Other articles of note are one criticising the Sunday World columnist Fr Brian Darcy for “writing lies and misrepresentations” attributing industrial unrest to “sinister anarchist groups” like the Socialist Workers Party!; and a review of “the right” which put Trotskyists and Fianna Fail on the same side of the left/right divide.

Believing in the concept of creating alternative anarchist organisations (unions, campaign groups, etc.) rather than being active where people already are and trying to win them over, we see a call for a new ‘syndicalist’ union and the announcement of a ‘Student Anarchist Movement’. Nothing more was heard about either. In the anti-nuclear movement, for which the Contaminated Crow magazine in 1979 listed 46 local groups, they refused to engage with others and instead set up their own Anti-Nuclear Collective. They were also sympathetic to “armed struggle” but there is no suggestion that they actually practiced it.

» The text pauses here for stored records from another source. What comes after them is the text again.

DFT results

Task: estimate the HSE06 result for LuZrCu2Ga2 (P-6m2).
Answer: computed bandgap energy 0.00 eV

Task: estimate the HISS result for Ir2Rh2Cu (Cm) (at 10 GPa).
Answer: computed bandgap energy 0.00 eV

Q: What does PBEsol give for ScAgZnAl (F-43m) (biaxially strained by +3% in the (001) plane)?
A: The computed bandgap energy is 0.00 eV.

Q: What does LDA give for ordered Ti2Ga0.5In0.5 (P-6m2)?
A: The computed bandgap energy is 0.00 eV.

Q: What does B1WC give for Ge2Si (I-4m2) ([001]–[110] shear strain: +1.5%)?
A: The computed bandgap energy is 1.09 eV.

Q: What does LDA give for LaMn2Si2 (I4/mmm)?
A: The computed bandgap energy is 0.00 eV.

Task: estimate the HSE06+D3(BJ) result for TaWS2Se2 (P3m1) (biaxially strained by +3% in the (0001) plane, cell otherwise fixed).
Answer: computed bandgap energy 0.00 eV

Q: What does LAK give for YScAlN3 (P3m1)?
A: The computed bandgap energy is 0.95 eV.

Task: estimate the LDA result for gurimite (Ba3V2O8).
Answer: computed bandgap energy 3.71 eV
Experiment gives it an optical gap of 3.57 eV (powder, diffuse reflectance edge).

Task: estimate the HSE06 result for CdHg2In3Sb3S3 (Cm) (remark: doubtful: the k-mesh, or the interpolation on it, may be too coarse).
Answer: computed bandgap energy 0.36 eV

Q: What does HSE06 give for Al4P3Sb (Amm2) (+2% uniaxial strain along [100], other dimensions held)?
A: The computed bandgap energy is 1.22 eV.

Task: estimate the HSE06 result for Si3GeSn2 (I-4m2) (biaxially strained by +1% in the (001) plane).
Answer: computed bandgap energy 0.75 eV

Only two issues of this magazine were published and the group disappeared shortly afterwards, though a couple of members were involved in the formation of the Dublin Anarchist Collective in 1983.

Among those involved were ex-Provos like Billy Jackson and Jackie Crawford, as well as Mike Gilliland (whose father was a former President of the Methodist Church), Doreen McGouran, Steve Woods, Denise Jackson.